Nice, Simon (what he says is all true). Do know that vandalism of the scope of “what if somebody deletes all the work we’ve put into the map?” is a real concern, but in reality, such active destruction of specific data is quite rare.
When I have similar concerns (that I might “lose data” which I have or will upload to OSM), I’m heartened to know that I can simply save a copy onto a local machine’s storage (SSD, a thumb drive…). If you are using the JOSM editor, for example, (which I recommend as it is an excellent editor, quite extensible and has such features as I’m about to describe), you can always do a “save” of the data which is in your “current buffer,” saving those data to your local disk. If you do this without any additional OSM data (possible, but you must do things in the right order), you’ll have a pristine dataset of just your data, which could be uploaded to OSM in the exceedingly rare event you found your data were deleted (inadvertently or on purpose). As Simon says, there are methods that would allow you to do this from within OSM (using the “going back in the history of the data” revisions), but these are not especially easy nor user-friendly. A “local copy” of the data (in .osm format) is much easier, and you can store these locally on your own (local) storage.
I’m using JOSM with a local copy of my current work. In which I save all my updates and then upload. After each upload a new download must be done of a new fresh local copy, in which the remaining work is done. If a new download is not done, after the upload, duplicates will be created on every objects which was updated/added in the previous upload.

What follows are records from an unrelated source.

Relaxed structures from a DFT study of these cases:
- W (Im-3m)
- pseudomorphic W on Pt(111)

They can include metastable forms and reference structures, such as a clean host or a free molecule. Learned potentials proposed many of the starting structures, and made any amorphous part.

Whole layers (Pt8W), relaxed in r2SCAN+rVV10 with the first 2 atoms held:
9
Lattice="2.7759 0 0 1.3879 2.404 0 0 0 37.9" pbc="T T F"
Pt 1.388 0.801 2
Pt 2.776 1.603 4.266
Pt 0.001 0.001 6.52
Pt 1.39 0.802 8.776
Pt 2.778 1.604 11.04
Pt 0.002 0.001 13.314
Pt 1.389 0.802 15.611
Pt 2.775 1.602 17.968
W 4.162 2.403 20.1

Whole layers (Pt8W), relaxed in r2SCAN+rVV10 with the first 2 atoms held:
9
Lattice="2.7759 0 0 1.3879 2.404 0 0 0 37.9" pbc="T T F"
Pt 1.388 0.801 2
Pt 2.776 1.603 4.266
Pt 2.775 0 6.52
Pt 1.387 0.802 8.778
Pt 2.774 1.603 11.043
Pt 2.774 0.001 13.316
Pt 1.385 0.802 15.609
Pt 2.773 1.604 17.963
W 1.386 0.802 20.1

Whole layers (Pt8W), relaxed in PBEsol with the first 2 atoms held:
9
Lattice="2.7707 0 0 1.3854 2.3995 0 0 0 37.8295" pbc="T T F"
Pt 1.385 0.8 1.996
Pt 2.771 1.6 4.259
Pt 0.001 0 6.508
Pt 1.387 0.801 8.761
Pt 2.772 1.601 11.022
Pt 0.002 0.001 13.291
Pt 1.387 0.801 15.581
Pt 2.772 1.6 17.93
W 0.001 0.001 20.061

Whole layers (Pt8W), relaxed in rev-vdW-DF2 with the first 2 atoms held:
9
Lattice="2.7964 0 0 1.3982 2.4218 0 0 0 38.1801" pbc="T T F"
Pt 1.398 0.807 2.015
Pt 2.796 1.615 4.298
Pt 2.796 0 6.57
Pt 1.398 0.807 8.844
Pt 2.796 1.614 11.126
Pt 2.796 0 13.416
Pt 1.398 0.807 15.729
Pt 2.797 1.615 18.102
W 0.001 0.001 20.242

Whole layers (Pt8W), relaxed in RPBE with the first 2 atoms held:
9
Lattice="2.8235 0 0 1.4117 2.4452 0 0 0 38.5496" pbc="T T F"
Pt 1.412 0.815 2.034
Pt 2.823 1.63 4.34
Pt 0.001 0 6.63
Pt 1.413 0.816 8.926
Pt 2.825 1.631 11.229
Pt 0.002 0.001 13.542
Pt 1.415 0.817 15.879
Pt 2.827 1.632 18.282
W 0.004 0.002 20.429

Whole layers (Pt8W2), relaxed in r2SCAN+rVV10 with the first 2 atoms held:
10
Lattice="2.7759 0 0 1.3879 2.404 0 0 0 37.9" pbc="T T F"
Pt 1.388 0.801 2
Pt 2.776 1.603 4.266
Pt 2.775 0.002 6.521
Pt 1.385 0.807 8.778
Pt 2.773 1.611 11.043
Pt 2.774 0.014 13.316
Pt 1.384 0.822 15.607
Pt 2.766 1.632 17.951
W 2.754 0.015 20.141
W 3.293 1.605 22.483

Whole layers (Pt8W2), relaxed in PBEsol with the first 2 atoms held:
10
Lattice="2.7707 0 0 1.3854 2.3995 0 0 0 37.8295" pbc="T T F"
Pt 1.385 0.8 1.996
Pt 2.771 1.6 4.259
Pt 2.771 0.001 6.508
Pt 1.386 0.802 8.761
Pt 2.771 1.603 11.022
Pt 2.771 0.002 13.29
Pt 1.384 0.801 15.573
Pt 2.768 1.593 17.912
W 2.768 0.008 20.093
W 2.872 1.236 22.45

Whole layers (Pt8W2), relaxed in rev-vdW-DF2 with the first 2 atoms held:
10
Lattice="2.7964 0 0 1.3982 2.4218 0 0 0 38.1801" pbc="T T F"
Pt 1.398 0.807 2.015
Pt 2.796 1.615 4.298
Pt 2.796 0.001 6.568
Pt 1.397 0.808 8.842
Pt 2.795 1.615 11.124
Pt 4.191 2.419 13.413
Pt 1.391 0.802 15.719
Pt 2.785 1.605 18.08
W 2.789 0.01 20.276
W 3.02 1.184 22.626

Whole layers (Pt8W2), relaxed in RPBE with the first 2 atoms held:
10
Lattice="2.8235 0 0 1.4117 2.4452 0 0 0 38.5496" pbc="T T F"
Pt 1.412 0.815 2.034
Pt 2.823 1.63 4.34
Pt 1.414 2.445 6.631
Pt 1.416 0.814 8.927
Pt 2.83 1.627 11.23
Pt 1.419 2.436 13.542
Pt 1.416 0.801 15.871
Pt 2.817 1.615 18.26
W 2.826 0.009 20.472
W 3.177 1.148 22.817

Whole layers (Pt8W2), relaxed in r2SCAN+rVV10 with the first 2 atoms held:
10
Lattice="2.7759 0 0 1.3879 2.404 0 0 0 37.9" pbc="T T F"
Pt 1.388 0.801 2
Pt 2.776 1.603 4.266
Pt 1.388 2.402 6.521
Pt 1.389 0.798 8.778
Pt 2.777 1.598 11.043
Pt 1.388 2.394 13.316
Pt 1.384 0.789 15.606
Pt 2.764 1.591 17.951
W 2.769 0.007 20.14
W 3.056 1.147 22.483

Whole layers (Pt8W3), relaxed in r2SCAN+rVV10 with the first 2 atoms held:
11
Lattice="2.7759 0 0 1.3879 2.404 0 0 0 37.9" pbc="T T F"
Pt 1.388 0.801 2
Pt 2.776 1.603 4.266
Pt 1.389 2.403 6.521
Pt 1.389 0.798 8.779
Pt 2.779 1.597 11.044
Pt 1.394 2.393 13.319
Pt 1.394 0.788 15.612
Pt 2.787 1.587 17.965
W 0.004 0 20.14
W 3.071 1.324 22.557
W 1.911 1.398 24.865

Whole layers (Pt8W3), relaxed in r2SCAN+rVV10 with the first 2 atoms held:
11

Just to clarify: while reverting changesets is not a beginner topic, we -do- have multiple tools that will do it and the process is in the end well understood and there are lots of contributors that are very comfortable with it.
None of the above is true for restoring a local copy of the data. The likely easiest method would be to locally save pre-upload (that is with placeholders) osmchange files for every editing session and then sequentially applying them to “re-play” the edits. Doable but overall a lot of work to duplicate what the OSM API/DB is already doing for you.